Families make history with 1,000-day uninterrupted anti-PKK sit-in protest in eastern Turkiye

Mothers in Turkiye who marked the 1,000 day of an uninterrupted sit-in protest in the southeastern province of Diyarbakir are making history, the nation’s presidential communications director said Saturday.

"Diyarbakir mothers are waging one of the largest and most powerful civil resistances to save their children, who have been kidnapped and ensnared by the terror organization, PKK, from the swamp of terrorism," said Fahrettin Altun.

Altun addressed participants in a video message at the "A Societal Protest of the PKK’s Abduction of Children: Diyarbakir Mothers against the PKK Panel" held by Turkiye's Communications Directorate in the Hague, Netherlands.

"They are writing the story of valor that has withstood 1,000 days despite all the terrorist groups' threats and pressures and a blessed resistance that defies terrorism," Altun added.

Mothers have become the outcry of the conscience of the society, he said. "Theirs is the rightful revolt against terrorism of mothers who have been compelled to conceal their pain thus far; repressed, intimidated, and even silenced for 40 years as a result of the terrorist organization's brutality and persecution."

He highlighted the importance of the unity of mothers and said: "They have become the collective voice and conscience of our country's 83 million people."

Touching on the courage of the mothers for their children, he underlined that "35 families that have participated in children watch so far have been reunited with their children due to their escape from the organization and surrender to our security forces."

Sit-in reveals ‘true colors’ of PKK terror group

Meanwhile, stressing one of the significant contributions of the protest that is still going strong, Altun said: "This unprecedented children watch also contributed to revealing the true colors of the PKK terror organization, even beyond our borders.

"Thus, European politicians and journalists have seen the Diyarbakır mothers and witnessed the terror organization and its political extensions -- those so-called ‘freedom fighters’ -- in action and how they viewed the Kurdish population," he said.

Also, the director called on all NGOs, human rights defenders, activists, artists, intellectuals, journalists, and politicians to stand by Diyarbakir mothers.

"Everyone has a responsibility to support this resistance.
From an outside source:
Simulation summary

corundum (alumina), F substituting for O (F_O), 1×10²⁰ cm⁻³ defects in the -1 charge state, F displaced on relaxation into an interstitial–vacancy-like pair, without phonon–carrier scattering by r²SCAN + T-matrix and Boltzmann transport (remark: this method missed its lab check on dopants that give free carriers; the defect's scattering is probably a little low) → mean phonon-defect scattering rate τ⁻¹ at a frequency of 2 THz 12 ns⁻¹, mean phonon-defect scattering rate τ⁻¹ at a frequency of 3 THz 300 ns⁻¹, mean phonon-defect scattering rate τ⁻¹ at a frequency of 4 THz 120 ns⁻¹, mean phonon-defect scattering rate τ⁻¹ at a frequency of 6 THz 170 ns⁻¹, mean phonon-defect scattering rate τ⁻¹ at a frequency of 8 THz 140 ns⁻¹, mean phonon-defect scattering rate τ⁻¹ at a frequency of 12 THz 170 ns⁻¹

It is incumbent upon citizens of all walks of life in our country to demonstrate their support for this non-political civil movement. We believe that international support for our cause must stem from faith in peace and democracy," he added.
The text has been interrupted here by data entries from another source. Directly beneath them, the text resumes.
Computed values

AlGa2Ir2NiZr3 (space group #38) by r2SCAN → elastic constant C44 77.8 GPa, elastic constant C55 101 GPa, elastic constant C66 99.6 GPa
ZrTe5 (space group #63) by r²SCAN+rVV10 → elastic constant C11 85.0 GPa, elastic constant C12 4.9 GPa, elastic constant C13 22.7 GPa, elastic constant C22 30.6 GPa, elastic constant C23 5.1 GPa, elastic constant C33 72.4 GPa
CsAlH4 (space group Pnma) by r2SCAN → elastic constant C44 2.8 GPa, elastic constant C55 5.3 GPa, elastic constant C66 7.8 GPa
ZrTi2As (space group Cmcm) by r2SCAN → elastic constant C11 205 GPa, elastic constant C12 80.3 GPa, elastic constant C13 110 GPa, elastic constant C22 276 GPa, elastic constant C23 73.9 GPa, elastic constant C33 224 GPa
NdOs2 (space group P63/mmc) by r2SCAN → elastic constant C11 266 GPa, elastic constant C12 208 GPa, elastic constant C13 157 GPa, elastic constant C33 277 GPa, elastic constant C44 41.0 GPa
RuNiMo (space group #11) by r2SCAN → elastic constant C11 448 GPa, elastic constant C12 172 GPa, elastic constant C13 222 GPa, elastic constant C22 484 GPa, elastic constant C23 196 GPa, elastic constant C33 401 GPa
InSbO4 (space group #14) by r2SCAN → elastic constant C46 -47.7 GPa
BiSc4P2 (space group #63) by r2SCAN → elastic constant C44 38.5 GPa, elastic constant C55 52.3 GPa, elastic constant C66 68.1 GPa
vistepite (SnMn4H2Si4B2O18) by r²SCAN+U → elastic constant C45 -1.4 GPa, elastic constant C46 2.1 GPa, elastic constant C56 0.9 GPa
NaCdSbS3 (space group C2/c) by r2SCAN → elastic constant C11 45.7 GPa, elastic constant C12 9.9 GPa, elastic constant C13 18.7 GPa, elastic constant C22 32.7 GPa, elastic constant C23 13.1 GPa, elastic constant C33 55.7 GPa
AlNbNi2 (space group #194) by r2SCAN → elastic constant C11 329 GPa, elastic constant C12 131 GPa, elastic constant C13 118 GPa, elastic constant C33 371 GPa, elastic constant C44 76.7 GPa
CrInMnO4 (space group #74) by r²SCAN+U → elastic constant C44 77.1 GPa, elastic constant C55 69.0 GPa, elastic constant C66 43.3 GPa
NbMnLaBaO6 (space group #1) by r²SCAN+U → elastic constant C24 14.7 GPa, elastic constant C25 6.9 GPa, elastic constant C26 12.9 GPa, elastic constant C34 5.9 GPa, elastic constant C35 7.3 GPa, elastic constant C36 3.4 GPa
InYb (space group #221) by r2SCAN → elastic constant C11 58.8 GPa, elastic constant C12 41.3 GPa, elastic constant C44 46.6 GPa
Al6YLa5 (space group #71) by r2SCAN → elastic constant C11 107 GPa, elastic constant C12 44.8 GPa, elastic constant C13 4.6 GPa, elastic constant C22 74.7 GPa, elastic constant C23 42.3 GPa, elastic constant C33 114 GPa
Cu2Gd (space group #74) by r2SCAN → elastic constant C11 135 GPa, elastic constant C12 61.0 GPa, elastic constant C13 91.9 GPa, elastic constant C22 102 GPa, elastic constant C23 57.6 GPa, elastic constant C33 118 GPa
Er2Rh3Si (space group R-3m) by r2SCAN → elastic constant C11 275 GPa, elastic constant C12 83.9 GPa, elastic constant C13 108 GPa, elastic constant C33 296 GPa, elastic constant C44 34.7 GPa, elastic constant C14 3.9 GPa
SnAl2V6 (space group #12) by r2SCAN → elastic constant C46 -4.2 GPa
SrPdCuP2 (space group I-4m2) by r2SCAN → elastic constant C11 168 GPa, elastic constant C12 61.7 GPa, elastic constant C13 72.1 GPa, elastic constant C33 176 GPa, elastic constant C44 69.2 GPa, elastic constant C66 39.1 GPa
SnLa6P2Te3 (space group #12) by r²SCAN+rVV10 → elastic constant C46 -9.9 GPa
Ag2SiF6 (space group C2/m) by r2SCAN → elastic constant C44 5.3 GPa, elastic constant C55 4.2 GPa, elastic constant C66 3.5 GPa, elastic constant C15 -2.6 GPa, elastic constant C25 -5.4 GPa, elastic constant C35 -1.1 GPa
Zn3Ir2Ti4 (space group #12) by r2SCAN (remark: elastically unstable) → elastic constant C11 247 GPa, elastic constant C12 125 GPa, elastic constant C13 108 GPa, elastic constant C22 238 GPa, elastic constant C23 101 GPa, elastic constant C33 147 GPa
CuY2B2 (space group #65) by r2SCAN → elastic constant C44 53.2 GPa, elastic constant C55 44.0 GPa, elastic constant C66 55.2 GPa
GaPO4 (space group C2221) by r2SCAN → elastic constant C11 38.8 GPa, elastic constant C12 15.0 GPa, elastic constant C13 5.8 GPa, elastic constant C22 40.4 GPa, elastic constant C23 6.2 GPa, elastic constant C33 39.2 GPa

In the fight against terror groups, including PKK/YPG and DHKP-C, and Fetullah Terrorist Organization (FETO), he said: "Turkiye expects genuine support and cooperation from friendly and allied countries."

Since Sept. 3, 2019, families, whose children have been abducted or forcibly recruited by the PKK terror group, have been camping outside the Diyarbakir offices of the Peoples’ Democratic Party (HDP), a party the Turkish government said has links to the PKK.
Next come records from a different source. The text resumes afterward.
Computed values

| compound | space group | case | theory | remark | result |
|---|---|---|---|---|---|
| Ti₂FeSi₂ | C2/m | (001) plane strained biaxially by -3% | DFT (r2SCAN) | - | density of states within about 0.2 eV of the Fermi level 0.470 states/eV per atom; energy relative to the unstrained cell 31.96 meV/atom; mean in-plane stress, positive in tension -12.66 GPa |
| Ga₃Ra₂BaSi₃H₃ | R3 | constrained to the BaRa₂Al₃Si₃H₃ lattice | PET-MAD-S 1.6 (machine-learned potential) | - | shear modulus (Hill average) 27.45 GPa; Young's modulus (Hill average) 67.59 GPa; elastic constant C11 89.42 GPa; elastic constant C12 16.83 GPa; elastic constant C13 26.80 GPa; elastic constant C33 60.39 GPa |
| In₃Cu₂Co | P3̄m1 | - | rVV10 | - | density of states within about 0.2 eV of the Fermi level 0.422 states/eV per atom |
| Y5CoPd4 | P4/mmm | - | PET-OMat-S (machine-learned potential) | - | volume 21 Å³ per atom |
| NbS2 | - | sheet | rVV10 | - | density of states within about 0.2 eV of the Fermi level 0.673 states/eV per atom |
| VK₂Br₆ | Fm3̄m | in the ferromagnetic phase | optB88-vdW | - | magnetic moment 0.1 μB per atom |
| Zn4HgSeTe4 | P1 | +1.6% biaxial strain in the (001) plane | hybrid DFT (HSE06) | - | computed band gap 1.4 eV |
| Al₂CuPd₆ | Fmmm | - | r2SCAN+rVV10 | - | volume 14 Å³ per atom |
| TiGe₃ | Cmcm | - | AM05 | doubtful: it includes the strain energy of another functional's geometry | formation energy -0.3 eV per atom |
| La6InGa | P-6m2 | - | PET-MAD-S 1.6 (machine-learned potential) | - | formation energy -0.4 eV per atom |
| B1 CdTe | - | +1.5% (111) biaxial strain, out-of-plane dimension fixed | hybrid DFT (HSE06) | - | density of states within about 0.2 eV of the Fermi level 0.328 states/eV per atom; mean Fermi velocity 5.040 10⁵ m/s; energy relative to the unstrained cell 3.024 meV/atom; mean in-plane stress, positive in tension 1.657 GPa |
| VInO₄ | I4₁/a | strained +1.5% in shear between [100] and [001] | GLLB-SC | doubtful | hole mass (harmonic mean over directions) 2.252 m_e |
| VSSe | Cm | constrained to the MoSSe lattice | PBEsol+DMFT | - | largest lasting moment of a d shell in the paramagnet 0.527 μB; largest instantaneous moment of a d shell 1.845 μB; mass enhancement of the quasiparticles 1.527 |
| ordered Ti₀.₅Hf₀.₅N | R3̄m | - | DFT (r2SCAN) | - | formation energy -2.0 eV per atom |
| Au₂BaSi | P6₃/mmc | - | DFT (PBEsol) | without LO-TO splitting | highest zone-center phonon 232 cm⁻¹ |
| VB2 | R-3m | - | DFT (PBEsol) | - | density of states within about 0.2 eV of the Fermi level 0.191 states/eV per atom |
| C₂₀H₂₈S₄ | P1̄ | - | r2SCAN+D4 | doubtful: it includes the strain energy of another functional's geometry | formation energy -0.1 eV per atom |
| NiTe₂O₆F₂ | P3̄ | constrained to the PtTe₂O₆F₂ lattice | r2SCAN+rVV10 | - | mean distance to the nearest neighbour 1.939 Å; mean distance from the Ni site to its 6 nearest neighbours 2.103 Å |
| RhNi3Al4 | P4/mmm | - | rev-vdW-DF2 | - | volume 12 Å³ per atom |
| MgCd2Hg2Se5 | I-4m2 | - | DFT (r2SCAN) | - | volume 29 Å³ per atom |
| GaPd₂ | C2/m | - | BEEF-vdW | - | density of states within about 0.2 eV of the Fermi level 0.318 states/eV per atom |
| Hf3Ru3GeSi2 | P-62m | - | hybrid DFT (HSE06) | - | computed band gap 0.0 eV |
| anatase (TiO₂) | - | ε_[100] = -0.5%, uniaxial | MACE-MPA-0 (machine-learned potential) | - | energy relative to the unstrained cell 0.155 meV/atom; uniaxial stress, positive in tension -0.835 GPa |
| Cd₃HgSe₂Te₂ | R3m | - | DFT (r2SCAN) | doubtful: the gap is so narrow that the bands may be inverted | hole mass (harmonic mean over directions) 0.091 m_e |
| TiRuNi2Si5 | P3m1 | - | MS2 | - | density of states within about 0.2 eV of the Fermi level 0.290 states/eV per atom |
| Cr2Br7Cl | Cm | - | PBEsol+DMFT | - | largest lasting moment of a d shell in the paramagnet 3.033 μB; largest instantaneous moment of a d shell 3.260 μB |
| Mo₃Ti₂ | R3̄m | constrained to the V₂Mo₃ lattice | HSE03 | - | computed band gap 0.0 eV |
| FeRuSr₂S₆ | C2/m | - | DFT (PBEsol) | - | volume 19 Å³ per atom |
| SnCoNi₂ | F4̄3m | - | RPA@PBEsol | doubtful: it includes the strain energy of another functional's geometry | formation energy 0.0 eV per atom |
| GeSc2S4 | Fmmm | - | MS2 | - | density of states within about 0.4 eV of the Fermi level 0.204 states/eV per atom |
| MgZn3S2Se2 | Pmm2 | - | hybrid DFT (HSE06) | - | bulk modulus 64 GPa |
| Bi₂TeO₆ | Aea2 | - | hybrid DFT (HSE06) | - | computed smallest direct gap 2.776 eV |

Demonstrations have since spread to other provinces, including Van, Mus, Sirnak and Hakkari.

In its more than 35-year terror campaign against Turkiye, the PKK -- listed as a terror organization by Turkiye, the US, and EU -- has been responsible for the deaths of 40,000 people, including women, children and infants.

FETO and its US-based leader Fetullah Gulen orchestrated the defeated coup of July 2016 in Turkiye, in which 251 people were killed and 2,734 injured.